Let’s discuss each of these:
Well, we know that that is what drives the casino business in Las Vegas and it’s what keeps those gamblers coming back in record numbers year after year. It’s what allows casino owners to completely tear down and rebuild their billion dollar facilities every ten years. There’s an old adage: “The worst thing that can happen to a person visiting a Las Vegas casino for the first time is…. WINNING!”
It’s also what keeps many people putting too much of their assets in the hands of Wall St. and their local brokers. What I’m saying when I say, ‘too much of their assets’ I mean too much of their important money; Risking more than makes sense for their financial situation. A person’s financial situation includes several things. For instance, Age, health, amount of debt, Total dollar amount of assets and how liquid are those assets. How much secure money do they have? Family dynamics. Those are just a few; I’m sure there are more. What’s really troubling is that often a couple near or in retirement are in good shape, but they want MORE (greed), and I’ve seen the market do irreparable harm to their finances forcing one or both spouses to go back to work.
Greed: It’s one of the seven deadly sins.
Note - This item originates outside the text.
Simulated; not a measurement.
{"property": "how strain changes a hop's barrier", "host": "zinc-blende BAs", "formula": "BAs", "defect": "an interstitial H", "symbol": "H_i", "method": "Plane-wave PAW DFT, in a supercell of 256 sites with one k-point away from Γ, Gaussian smearing of 0.01 eV and no symmetry, at 0 K and without vibrations, dispersion or spin–orbit coupling. The starts are the lowest form and the highest saddle of the lowest path for long-range travel that a search with elastic bands had found in r²SCAN, without strain and with an older build. r²SCAN relaxed the atoms to 0.005 eV/Å without strain, and to 0.01 at each strain of the series. The saddle, to twice those forces, came from a minimum-mode search that tested its curvature and order once but not its ends, and was mostly followed by relaxations across that mode and our own Newton steps along it. HSE06 and PBEsol each moved the atoms again, without strain. Each method has its own lattice and elastic constants, and its cutoff's middle is 570 eV in r²SCAN, 510 eV in HSE06 and 510 eV in PBEsol. Each relaxed cell was searched for lower electronic states. A strained one starts from the unstrained structure and magnetic order, so another form may come lower under strain. Dipoles come from the stress less the perfect supercell's, averaged over the defect's own symmetry. Charged formation energies have Kumagai and Oba's correction, with r²SCAN's static permittivity and its slope in the strain. Their dipoles take the band edge's own slope, in place of the program's estimated offset. A barrier is a plain difference of energies.", "known_error": "This kind missed its check against measurements. The main methods missed five measured migration volumes, all small, by 93% of their mean size on average. Only one was in a host with a gap, germanium, where r²SCAN has the right sign but over twice the size. No saddle's anisotropy was checked.", "definitions": "Strain and stress are positive in tension. The conventional cell's a lies along x and its b in the plane of x and y, and tensors are listed as xx, yy, zz, yz, xz and xy. The elastic dipole is minus the formation energy's slope in the strain, with the atoms' chemical potentials fixed. The relaxation volume is that energy's slope in the pressure, where 1 Å³ is 6.24 meV/GPa. It's the crystal's change of volume at a fixed number of sites. A charged defect's values depend on where its electrons go, and have the Fermi level tied to the valence band's top unless they name the conduction band. Where a strain splits either edge, dipoles and slopes take its mean. The barrier is the saddle's energy over the lowest form's, which needn't lie beside it, and leaves out the defect's formation. The migration dipole is the saddle's less the mean over the lowest form's orientations, and a positive migration volume means that pressure raises the barrier. Under biaxial strain the crystal is a film on the named plane with a free face, and under uniaxial stress a bar along the named direction with free sides, both by linear elasticity. Slopes are for the printed orientation under each equivalent plane or direction. The series takes at each sign the one that lowers the energy most, as if the defect could turn, and does so for the form and the saddle separately, so it gives the easiest copy of this hop, which needn't be enough for long-range travel. The barrier's slopes hold only while a strain splits the lowest form's orientations by less than kT.", "notes": ["This charge needn't be the stable one at a given Fermi level."], "host_crystal": {"space_group": "F-43m", "a_b_c_Å": {"r²SCAN": [4.784, 4.784, 4.784], "HSE06": [4.771, 4.771, 4.771], "PBEsol": [4.767, 4.767, 4.767]}, "volume_per_atom_Å3": {"r²SCAN": 13.69, "HSE06": 13.58, "PBEsol": 13.54}, "bulk_modulus_GPa": {"r²SCAN": 141, "HSE06": 146, "PBEsol": 140}, "elastic_constants_in_r²SCAN_GPa": {"C11": 289, "C12": 66, "C44": 157}, "band_gap_eV": {"r²SCAN": 1.38, "HSE06": 1.82, "PBEsol": 1.08}, "gap_under_pressure_meV_per_GPa": {"r²SCAN": -7.1, "HSE06": -6.6, "PBEsol": -7.0}}, "lowest_form": {"charge": -1, "net_spin_μB": 0, "structure_in_r²SCAN": {"point_group_within_0.04_Å": "3m", "in_words": "One H lies between the sites, with 1 B at 1.20 Å. One B has 1 H at 1.20 Å and 3 As at 2.02 Å, and lies 0.70 Å from a site of B, which in the perfect crystal has 4 neighbours at a mean 2.07 Å.", "nearest_atoms_Å": ["B 0.35 -0.35 -0.35", "H -0.35 0.35 0.35", "As -0.50 0.50 -1.98", "As -0.50 -1.98 0.50", "As 1.98 0.50 0.50"]}, "Bader_charges_and_volumes_in_r²SCAN": "H -0.62 e and 4.5 Å³; B +0.75 e and 6.6 Å³; the perfect host's As -0.22 e and 18.7 Å³; the perfect host's B +0.22 e and 8.7 Å³", "elastic_dipole_eV": {"r²SCAN": [5.8, 5.8, 5.8, 2.3, -2.3, -2.3], "HSE06": [5.8, 5.8, 5.8, 2.4, -2.4, -2.4], "PBEsol": [4.9, 4.9, 4.9, 1.7, -1.7, -1.7]}, "relaxation_volume_Å3": {"r²SCAN": 6.6, "HSE06": 6.4, "PBEsol": 5.6}, "relaxation_volume_with_the_Fermi_level_at_the_conduction_band_Å3": {"r²SCAN": 7.7, "HSE06": 7.5, "PBEsol": 6.7}}, "saddle": {"charge": -1, "net_spin_μB": 0, "structure_in_r²SCAN": {"point_group_within_0.04_Å": "m", "in_words": "One H lies between the sites, with 1 B at 1.18 Å. The host's other largest moves are B by 0.33 Å and As by 0.33 Å.", "nearest_atoms_Å": ["H 0.00 0.00 0.00", "B 0.83 0.14 0.83", "As -0.54 1.94 -0.54"]}, "Bader_charges_and_volumes_in_r²SCAN": "H -0.63 e and 5.3 Å³", "elastic_dipole_eV": {"r²SCAN": [3.2, 12.0, 3.2, -9.2, -0.6, -9.2], "HSE06": [3.3, 12.3, 3.3, -9.4, -0.7, -9.4], "PBEsol": [2.7, 11.1, 2.7, -8.9, -0.9, -8.9]}, "relaxation_volume_Å3": {"r²SCAN": 7.0, "HSE06": 6.9, "PBEsol": 6.3}, "relaxation_volume_with_the_Fermi_level_at_the_conduction_band_Å3": {"r²SCAN": 8.2, "HSE06": 8.0, "PBEsol": 7.4}}, "hop": {"largest_moves_between_its_ends": "H by (0.6, 1.6, 0.6) Å and B by (0.6, 0.2, 0.6) Å", "barrier_eV": {"r²SCAN": 0.99, "HSE06": 1.08, "PBEsol": 0.92}, "migration_dipole_eV": {"r²SCAN": [-2.5, 6.3, -2.5, -9.2, -0.6, -9.2], "HSE06": [-2.5, 6.5, -2.5, -9.4, -0.7, -9.4], "PBEsol": [-2.2, 6.2, -2.2, -8.9, -0.9, -8.9]}, "migration_volume_Å3": {"r²SCAN": 0.5, "HSE06": 0.5, "PBEsol": 0.7}, "slopes_of_the_barrier": {"meV_per_%_of_biaxial_strain": {"(0 0 1), (1 0 0)": {"r²SCAN": -49, "HSE06": -52, "PBEsol": -51}, "(0 1 0)": {"r²SCAN": 79, "HSE06": 81, "PBEsol": 76}}, "meV_per_%_of_strain_under_uniaxial_stress": {"[1 1 0], [0 1 1]": {"r²SCAN": 70, "HSE06": 71, "PBEsol": 66}, "[1 -1 0], [0 1 -1]": {"r²SCAN": -118, "HSE06": -121, "PBEsol": -116}, "[1 0 -1]": {"r²SCAN": 32, "HSE06": 33, "PBEsol": 28}, "[1 0 1]": {"r²SCAN": 45, "HSE06": 47, "PBEsol": 46}}}, "classical_rates_with_an_assumed_prefactor_of_1e13_per_s": {"at_400_°C": {"log10_of_hops_per_s": {"r²SCAN": 5.6, "HSE06": 4.9, "PBEsol": 6.1}, "factor_at_1_GPa_of_pressure": {"r²SCAN": 0.95, "HSE06": 0.94, "PBEsol": 0.93}, "range_of_the_methods_in_decades": 1.2}}}, "agreement_of_the_methods": "Each of the defect's volumes and slopes has 3 methods. Of the 11 that aren't close to zero, they agree on every sign, and their range is a median 9% of the largest size.", "series_in_r²SCAN": {"hydrostatic_pressure": {"volume_change_%": [-1.5, 0.0, 1.5], "pressure_GPa": [2.18, 0.0, -2.04], "lowest_form": {"mean_distance_from_H_to_its_1_nearest_B_Å": [1.2, 1.198, 1.197]}, "saddle": {"mean_distance_from_H_to_its_1_nearest_B_Å": [1.18, 1.181, 1.182]}, "barrier_eV": [0.997, 0.991, 0.985]}, "biaxial_strain_on_(0 0 1)_unless_another_is_named": {"strain_%": [-2.0, -1.0, 0.0, 1.0, 2.0], "stress_GPa": [-7.02, -3.38, 0.0, 3.12, 6.01], "volume_change_per_unit_strain": 1.54, "lowest_form": {"mean_distance_from_H_to_its_1_nearest_B_Å": [1.201, 1.2, 1.198, 1.197, 1.196]}, "saddle": {"plane": ["(0 1 0)", "(0 1 0)", null, "(0 0 1)", "(0 0 1)"], "mean_distance_from_H_to_its_1_nearest_B_Å": [1.182, 1.182, 1.181, 1.185, 1.189]}, "barrier_eV": [0.823, 0.909, 0.991, 0.927, 0.838]}, "uniaxial_stress_along_[1 1 0]_unless_another_is_named": {"strain_%": [-1.0, 0.0, 1.0], "stress_GPa": [-3.29, 0.0, 3.1], "volume_change_per_unit_strain": 0.76, "lowest_form": {"direction": ["[1 1 0]", null, "[1 -1 0]"], "mean_distance_from_H_to_its_1_nearest_B_Å": [1.197, 1.198, 1.196]}, "saddle": {"direction": ["[1 1 0]", null, "[1 -1 0]"], "mean_distance_from_H_to_its_1_nearest_B_Å": [1.182, 1.181, 1.186]}, "barrier_eV": [0.944, 0.991, 0.881]}}, "run_times": ["r²SCAN relaxation and search for lower states of the perfect supercell, in the DFT code (256 atoms): 246 s on 32 vCPUs (AMD EPYC).", "r²SCAN relaxation and search for lower states, in the DFT code (257 atoms): 277 s on 32 vCPUs (AMD EPYC).", "r²SCAN relaxations and searches for lower states under strain of the perfect supercell, in the DFT code, 5 runs (256 atoms): 313 to 777 s each on 32 vCPUs (AMD EPYC).", "r²SCAN relaxations and searches for lower states under strain, in the DFT code (257 atoms): 1,792 s on 32 vCPUs (AMD EPYC).", "r²SCAN saddle search and search for lower states, in the DFT code (257 atoms): 1,342 s on 32 vCPUs (AMD EPYC).", "r²SCAN saddle searches and searches for lower states under strain, in the DFT code (257 atoms): 2,163 s on 32 vCPUs (AMD EPYC).", "HSE06 relaxation and search for lower states of the perfect supercell, in the DFT code (256 atoms): 62 s on one H200.", "HSE06 relaxation and search for lower states, in the DFT code (257 atoms): 68 s on one H200.", "HSE06 saddle search and search for lower states, in the DFT code (257 atoms): 70 s on one H200.", "PBEsol relaxation and search for lower states of the perfect supercell, in the DFT code (256 atoms): 235 s on 16 vCPUs (AMD EPYC).", "PBEsol relaxation and search for lower states, in the DFT code (257 atoms): 338 s on 16 vCPUs (AMD EPYC).", "PBEsol saddle search and search for lower states, in the DFT code (257 atoms): 468 s on 16 vCPUs (AMD EPYC)."]}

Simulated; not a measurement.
{"formula": "Sc4C2TeSe", "space_group": "P-6m2", "property": "Bader charges", "method": {"name": "r²SCAN, with Bader's analysis of the density", "program": "our DFT code", "known_error": "In our tests on over 100 crystals, our DFT code's and VASP's mean charges of an element differed by 0.01 e in the median, and by about 0.3 e at most, in perchlorates, where our DFT code's match a calculation with all the electrons."}, "notes": ["Sites are numbered by element in the order of the structure's list, and are given only where an element's atoms differ by 0.05 e or more.", "A Bader charge is not an oxidation state: in a salt it's usually smaller, and in an alloy it also counts how the atoms share the space.", "Our own script averages the atoms' charges, and gives any maximum of the density on a bond between two like atoms of a non-metal or metalloid to those atoms.", "Electrons between the atoms, as in an electride, count as an atom's unless the density has a maximum there.", "The values leave out spin–orbit coupling."], "structure": {"cell": {"a": 3.535, "c": 12.774}, "sites": [["Sc", "2g", 0, 0, 0.3555], ["Sc", "2h", "1/3", "2/3", 0.1689], ["C", "2i", "2/3", "1/3", 0.2594], ["Te", "1a", 0, 0, 0], ["Se", "1d", "1/3", "2/3", 0.5]], "relaxed_in": "r²SCAN", "starting_structure": "a calculated one from the Open Quantum Materials Database"}, "values": {"mean_charges_e": {"Sc": 1.72, "C": -2.21, "Te": -1.11, "Se": -1.34}, "charges_of_unlike_sites_e": {"Sc1": 1.75, "Sc2": 1.69}, "mean_basin_volumes_Å3": {"Sc": 10.3, "C": 19.3, "Te": 31.6, "Se": 26.7}}, "ground_state": {"method": "r²SCAN", "program": "our DFT code", "energy_above_hull_meV_per_atom": 0, "magnetic_order": "none"}, "run_times": {"this_property": ["Our DFT code, r²SCAN single point with Bader charges (8 atoms, 784 k-points): 25 s on 4 vCPUs (AMD EPYC)."]}}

Just like in Las Vegas, it’s ok to “PLAY”; play’ means you’re not SERIOUS- you’re Playing. You are not risking money that is important to your future.
Let’s talk about “Fear”
Fear of what? “Fear” of MISSING OUT! “Everyone” is doing it”. Or, EVERYONE is getting RICH except us”. “We’ve got to hurry”! Maybe your golf buddy brags about all of the money that he’s making in the stock market. Funny, they never talk about how much money they’ve lost in Las Vegas either.
Lastly, Common Sense.
If this one must be explained, well, I’m not sure I have the time or space for that. I’m not sure I can make that understandable if it’s not intuitive. But, I will say that having a financial PLAN that considers your age, health, debt, liquidity, and how much GUARANTEED money a couple will have in retirement- THAT shows common sense.
Knowing the difference in “Play” money and “Important” money also demonstrates common sense.